Jones wrote the song in the late 1970s for E.L. Fields’ Gospel Wonders, which is a choir at the Universal Church of God in New York City that Jones sang with throughout most of her life. This song was actually recorded in 2007 during sessions for the Sharon Jones & the Dap-Kings album 100 Days, 100 Nights, but was saved for a gospel album they never got around to recording.

A press release describes the recording of “Call on God” as such: “Sharon played all the piano and sang her parts live with the band, providing very specific direction of exactly how she wanted the music to sound. Though she always provided input on all her songs, it wasn’t common for Sharon to take full charge of the arrangements like she did on these two gospel tracks.”

E.L. Fields’ widow, Pastor Margot Fields, presided over Jones’ memorial service. Several of the original members of the Gospel Wonders were there and performed a tribute to Jones. Afterwards The Dap-Kings approached them to come into the studio and help them finish “Call on God.” As the press release describes it: “At the studio, the members of the choir put on headphones and heard Sharon’s voice singing the song she wrote for them three decades earlier. Sharon always wanted to add background vocals to the song and she would have been happy to know that her old friends had come through to sing with her one final time.”
----
▶ Exercise:
List every individual person who is named in the text about the recording of “Call on God”, giving each person once.

▶ Given data:
----
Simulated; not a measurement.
{"material": "amorphous Ti₆₃Al₂₄La₁₃ oxide", "nominal_atomic_percent": {"Al": 8.53, "La": 4.62, "O": 64.48, "Ti": 22.38}, "how_its_cells_were_made": "The learned potential PET-MAD-S 1.6 cooled 6 melts of about 101 atoms (starting temperature 3000 to 3600 K) at 65 to 79 K/ps, with its pressure corrected to DFT's, to 45% of their starting temperature, and then to 300 K in a few ps. VASP, in r²SCAN+rVV10 without spin, then relaxed each glass's atoms and volume at 0 K. Springs kept the hot anions from pairing. So fast a quench leaves more disorder than a real glass has, and the composition may really crystallise or unmix.", "cell": "Number 1 of 6. One cell's values scatter about the glass's.", "atoms_in_the_cell": {"Al": 9, "La": 5, "O": 67, "Ti": 23}, "structure": {"method": "A learned potential's quench, last relaxed in r²SCAN+rVV10 by our DFT code.", "cubic_cell_side_angstrom": 10.578, "positions_angstrom": {"Al": [[9.05, 3.53, 10.31], [2.88, 9.3, 5.46], [2.53, 9.91, 8.5], [10.05, 0.84, 8.55], [0.49, 9.12, 10.1], [9.67, 2.07, 5.64], [8.3, 2.74, 2.56], [5.64, 0.51, 9.36], [7.4, 0.57, 4.03]], "La": [[5.59, 8.65, 1.47], [10.17, 6.73, 1.53], [2.45, 2.08, 6.23], [2.67, 1.1, 0.61], [3.13, 4.94, 3.15]], "O": [[9.1, 1.78, 9.7], [4.49, 8.71, 6.52], [0.16, 0.74, 5.0], [8.66, 6.42, 3.85], [1.92, 3.41, 1.4], [4.21, 1.66, 2.35], [6.89, 0.0, 0.09], [4.93, 7.52, 9.49], [7.59, 7.14, 8.63], [8.6, 5.26, 0.28], [9.6, 3.84, 6.01], [6.0, 0.25, 5.42], [6.3, 6.27, 1.5], [3.55, 7.29, 1.29], [8.81, 10.26, 8.0], [6.42, 9.46, 8.54], [6.21, 4.82, 9.34], [4.96, 4.13, 1.76], [8.6, 4.13, 8.53], [8.33, 6.14, 6.45], [8.51, 9.82, 4.4], [5.96, 10.18, 3.23], [7.73, 7.96, 0.43], [8.11, 1.32, 5.7], [3.26, 5.25, 5.54], [0.79, 0.92, 2.35], [6.38, 1.33, 7.98], [1.67, 6.88, 3.08], [1.75, 3.07, 4.1], [0.19, 3.79, 9.63], [9.45, 9.98, 0.09], [5.11, 2.09, 10.31], [10.01, 8.34, 3.45], [0.98, 8.78, 1.21], [0.14, 5.96, 7.76], [2.29, 10.3, 6.86], [2.91, 6.39, 8.13], [7.44, 2.66, 0.89], [9.72, 2.84, 1.34], [3.98, 8.42, 4.01], [3.53, 9.82, 1.62], [5.42, 5.34, 4.2], [6.73, 3.9, 6.28], [4.42, 2.88, 4.94], [6.65, 7.77, 3.77], [2.76, 2.82, 9.47], [10.52, 1.98, 7.31], [8.59, 0.78, 2.53], [9.86, 8.08, 9.24], [3.93, 0.01, 9.29], [2.02, 7.73, 5.93], [5.63, 6.08, 7.01], [7.9, 4.37, 3.13], [1.59, 4.07, 7.21], [0.08, 4.78, 2.83], [1.44, 6.05, 0.11], [3.64, 5.03, 10.14], [4.34, 3.57, 7.5], [2.1, 8.48, 9.43], [6.63, 2.09, 3.32], [7.02, 8.61, 6.19], [0.98, 0.11, 9.28], [1.59, 9.35, 4.0], [3.51, 0.34, 4.77], [9.58, 2.76, 3.9], [0.46, 5.81, 5.15], [9.88, 8.14, 6.07]], "Ti": [[8.07, 8.99, 9.53], [8.48, 0.87, 0.65], [9.43, 7.16, 7.56], [5.01, 4.47, 5.89], [1.84, 4.25, 10.34], [0.74, 7.53, 4.6], [2.49, 8.52, 2.31], [0.61, 2.79, 2.72], [5.61, 7.83, 7.69], [4.52, 3.64, 9.26], [5.64, 2.6, 1.55], [10.41, 4.01, 7.72], [10.51, 10.33, 3.57], [7.27, 5.03, 7.52], [3.16, 6.92, 9.95], [9.59, 4.79, 4.32], [7.1, 6.12, 10.38], [2.01, 5.91, 6.71], [8.38, 8.08, 4.84], [7.21, 0.19, 6.95], [5.55, 8.99, 4.77], [4.81, 1.3, 4.06], [6.82, 5.85, 3.22]]}}, "density": {"method": "The volume that VASP's r²SCAN+rVV10 gave after the learned potential's quench.", "known_error": "It was 4% from the measured density (root mean square) in 45 oxide glasses and dense films.", "g_per_cm3": 4.36}, "thermal_conductivity": {"method": "Calculated by the harmonic theory of Allen and Feldman, in r²SCAN+rVV10 without spin, by our plane-wave PAW DFT code. That relaxed the cell's atoms again at its volume, to 0.003 eV/Å, and found its force constants by perturbation theory, at 500 eV and Γ. They were interpolated to 4×4×4 wavevectors, with the long-ranged forces of the Born charges. A mode's diffusivity sums its couplings to the others by the heat flux, and we gave that sum's delta function a Gaussian's standard deviation of 1.2 meV, which is four spacings of the lower half of the modes. The modes have Bose–Einstein statistics, and the structure is frozen at every temperature. Anharmonicity, the long free paths of sound waves, any electrons' heat and a film's interfaces are left out.", "known_error": "It usually reads low, and it failed its check on films. For about 55 bulk oxide glasses at room temperature, it gave a median 0.8 of the measured value, and 0.65 to 1.1 for eight in ten. About a quarter of those were measured as diffusivities, which we multiplied by our own heat capacities. For 19 oxide and nitride films the median was 0.8 too, but that range was 0.5 to 1.6, and it predicted the changes between one laboratory's films no better than assuming none. In–Zn and In–Ga–Zn oxides read 0.45 to 0.75, and no oxide of Hf or Zr could be checked. Other temperatures are nearly unchecked, and the cold values can be much lower still, as Si₃N₄'s was at 100 K.", "at_300_k_w_per_m_k": 1.15, "along_x_y_and_z_at_300_k_w_per_m_k": [1.12, 1.2, 1.14], "by_temperature_w_per_m_k": {"100 K": 0.476, "150 K": 0.731, "200 K": 0.921, "250 K": 1.06, "300 K": 1.15, "400 K": 1.28, "500 K": 1.34, "600 K": 1.39}}, "dielectric_response": {"method": "Perturbation theory in r²SCAN+rVV10 by our DFT code, on a shifted 2×2×2 mesh, with the ions' part from the harmonic modes at Γ. One soft mode can dominate that part in a cell.", "known_error": "These weren't themselves checked against measurements. In 356 oxide cells both constants were a median 2% above those of a method in VASP, whose static constant erred by about 25% against measured oxides. That one was 1.6 to 1.8 times too high for five of nine films with much La or Zr, and only 0.4 to 0.6 of the four highest measured constants, those of Nb₂O₅, SrTa₂O₆, LaLuO₃ and a bismuth borate.", "electronic_dielectric_constant": 4.82, "static_dielectric_constant": 27.8, "mean_born_charges_e": {"Al": 3.25, "La": 4.46, "O": -2.46, "Ti": 4.91}}, "run_times": ["r²SCAN+rVV10 relaxation, perturbation theory with a field and Allen–Feldman sums in our DFT code (104 atoms): 554 s on 16 vCPUs (AMD EPYC)."]}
----
▶ Answer to the problem:
Sharon Jones
E.L. Fields
Pastor Margot Fields